Check each statement against the Kubernetes master setup guide. For each one, answer yes if it agrees with the guide or no if it does not, and quote the guide's deciding words exactly.
1. The kubectl CLI communicates with the API server.
2. kube-dns starts up before the network pod is setup.
3. Networks based on kubenet will work with kubeadm.
** PASSAGE PROVIDED follows **
The master is the system where the “control plane” components run, including etcd (the cluster database) and the API server (which the kubectl CLI communicates with). All of these components run in pods started by kubelet (which is why we had to setup docker first even on the master node)
we will setup our master node on master, connect to it.
to setup master as a Kubernetes master, run the following command:
sudo kubeadm init --api-advertise-addresses=10.1.10.11 --use-kubernetes-version=v1.5.3 --pod-network-cidr=10.244.0.0/16
Here we specify:
When running the command you should see something like this:
The initialization is successful if you see “Kubernetes master initialised successfully!”
you should see a line like this:
sudo kubeadm join --token=62468f.9dfb3fc97a985cf9 10.1.10.11
This is the command to run on the node so that it registers itself with the master. Keep the secret safe since anyone with this token can add authenticated node to your cluster. This is used for mutual auth between the master and the nodes
Warning
save this command somewhere since you’ll need it later
You can monitor that the services start to run by using the command:
kubectl get pods --all-namespaces
kube-dns won’t start until the network pod is setup.
You must install a pod network add-on so that your pods can communicate with each other.
It is necessary to do this before you try to deploy any applications to your cluster, and before* kube-dns* will start up. Note also that kubeadm only supports CNI based networks and therefore kubenet based networks will not work.
** End of PASSAGE PROVIDED **
** DATASET CONTENT follows **
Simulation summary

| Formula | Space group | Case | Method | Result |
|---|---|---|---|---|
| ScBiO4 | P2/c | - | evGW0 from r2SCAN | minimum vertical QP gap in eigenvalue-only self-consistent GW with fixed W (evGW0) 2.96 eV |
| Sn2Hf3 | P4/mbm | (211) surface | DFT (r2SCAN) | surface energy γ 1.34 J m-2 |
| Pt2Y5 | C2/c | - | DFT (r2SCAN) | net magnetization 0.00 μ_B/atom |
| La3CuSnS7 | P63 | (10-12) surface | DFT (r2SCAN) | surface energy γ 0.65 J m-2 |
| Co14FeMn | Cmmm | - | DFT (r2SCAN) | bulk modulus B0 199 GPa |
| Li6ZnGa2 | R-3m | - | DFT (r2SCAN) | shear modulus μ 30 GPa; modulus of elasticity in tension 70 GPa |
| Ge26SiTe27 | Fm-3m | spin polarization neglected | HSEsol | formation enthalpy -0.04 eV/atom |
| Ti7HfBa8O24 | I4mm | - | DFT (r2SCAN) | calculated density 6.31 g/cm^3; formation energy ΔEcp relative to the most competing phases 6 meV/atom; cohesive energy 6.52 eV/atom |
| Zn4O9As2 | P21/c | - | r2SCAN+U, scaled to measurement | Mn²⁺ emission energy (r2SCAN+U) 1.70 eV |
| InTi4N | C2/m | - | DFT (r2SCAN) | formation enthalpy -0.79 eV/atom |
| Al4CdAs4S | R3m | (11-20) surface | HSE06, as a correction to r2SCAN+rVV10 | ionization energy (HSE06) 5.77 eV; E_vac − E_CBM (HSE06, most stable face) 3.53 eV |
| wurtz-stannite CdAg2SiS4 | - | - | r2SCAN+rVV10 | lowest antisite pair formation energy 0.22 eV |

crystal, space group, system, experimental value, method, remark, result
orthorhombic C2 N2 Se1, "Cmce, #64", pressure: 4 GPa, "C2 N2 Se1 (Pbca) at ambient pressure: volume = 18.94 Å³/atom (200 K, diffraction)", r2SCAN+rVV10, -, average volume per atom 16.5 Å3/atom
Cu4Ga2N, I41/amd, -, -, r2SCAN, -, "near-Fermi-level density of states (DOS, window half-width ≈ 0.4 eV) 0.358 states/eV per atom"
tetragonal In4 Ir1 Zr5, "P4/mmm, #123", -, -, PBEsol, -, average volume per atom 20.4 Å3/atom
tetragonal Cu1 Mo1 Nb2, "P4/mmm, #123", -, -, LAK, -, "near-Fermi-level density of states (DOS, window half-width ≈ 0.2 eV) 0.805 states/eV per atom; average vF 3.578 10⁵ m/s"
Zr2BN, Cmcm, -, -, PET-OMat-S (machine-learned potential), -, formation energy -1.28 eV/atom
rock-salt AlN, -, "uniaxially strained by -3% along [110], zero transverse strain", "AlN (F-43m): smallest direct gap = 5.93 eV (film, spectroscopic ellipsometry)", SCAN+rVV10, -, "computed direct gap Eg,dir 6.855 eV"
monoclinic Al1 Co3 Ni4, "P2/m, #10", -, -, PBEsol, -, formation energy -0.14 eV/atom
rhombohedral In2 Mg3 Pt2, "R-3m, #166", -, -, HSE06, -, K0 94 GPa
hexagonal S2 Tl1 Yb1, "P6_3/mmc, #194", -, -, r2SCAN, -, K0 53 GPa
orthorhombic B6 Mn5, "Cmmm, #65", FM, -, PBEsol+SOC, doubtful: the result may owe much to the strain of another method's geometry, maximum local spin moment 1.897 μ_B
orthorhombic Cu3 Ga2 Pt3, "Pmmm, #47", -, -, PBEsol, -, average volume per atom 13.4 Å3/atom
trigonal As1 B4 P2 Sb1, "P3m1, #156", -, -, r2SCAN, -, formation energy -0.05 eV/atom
** End of DATASET CONTENT **
** DATASET CONTENT follows **
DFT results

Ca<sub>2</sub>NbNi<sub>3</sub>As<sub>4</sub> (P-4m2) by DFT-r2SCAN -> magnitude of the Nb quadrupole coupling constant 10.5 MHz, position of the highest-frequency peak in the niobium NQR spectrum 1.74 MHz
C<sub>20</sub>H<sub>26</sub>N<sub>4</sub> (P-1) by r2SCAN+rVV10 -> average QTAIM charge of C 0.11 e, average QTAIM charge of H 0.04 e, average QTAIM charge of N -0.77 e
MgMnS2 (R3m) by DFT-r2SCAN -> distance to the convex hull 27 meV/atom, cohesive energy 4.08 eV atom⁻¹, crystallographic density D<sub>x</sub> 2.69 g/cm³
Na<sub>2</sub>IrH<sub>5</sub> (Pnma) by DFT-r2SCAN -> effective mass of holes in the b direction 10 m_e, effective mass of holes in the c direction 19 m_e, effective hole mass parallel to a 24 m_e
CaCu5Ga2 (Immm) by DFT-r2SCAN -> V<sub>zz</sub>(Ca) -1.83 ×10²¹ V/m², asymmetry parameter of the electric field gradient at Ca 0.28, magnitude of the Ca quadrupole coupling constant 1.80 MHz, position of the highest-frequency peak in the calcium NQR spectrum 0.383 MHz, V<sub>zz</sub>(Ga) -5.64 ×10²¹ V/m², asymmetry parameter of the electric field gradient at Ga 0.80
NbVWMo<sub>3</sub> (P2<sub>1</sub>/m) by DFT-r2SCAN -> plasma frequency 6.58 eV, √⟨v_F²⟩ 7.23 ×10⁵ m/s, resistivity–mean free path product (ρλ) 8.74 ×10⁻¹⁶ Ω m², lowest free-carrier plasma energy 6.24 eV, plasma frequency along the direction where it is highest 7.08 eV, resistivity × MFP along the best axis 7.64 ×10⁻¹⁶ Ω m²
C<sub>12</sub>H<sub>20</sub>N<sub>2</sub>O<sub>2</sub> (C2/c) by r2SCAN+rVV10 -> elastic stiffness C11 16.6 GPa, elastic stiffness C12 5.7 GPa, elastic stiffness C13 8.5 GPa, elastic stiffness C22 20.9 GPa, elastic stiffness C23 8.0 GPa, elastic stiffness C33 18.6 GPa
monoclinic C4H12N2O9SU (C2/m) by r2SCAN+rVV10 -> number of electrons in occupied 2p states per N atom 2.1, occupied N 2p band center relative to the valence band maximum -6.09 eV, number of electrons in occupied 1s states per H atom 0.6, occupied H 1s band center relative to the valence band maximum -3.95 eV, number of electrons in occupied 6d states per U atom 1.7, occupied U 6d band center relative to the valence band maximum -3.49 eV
** End of DATASET CONTENT **
■ ANSWER SECTION ■
1. Yes: "the API server (which the kubectl CLI communicates with)"
2. No: "kube-dns won’t start until the network pod is setup."
3. No: "kubenet based networks will not work"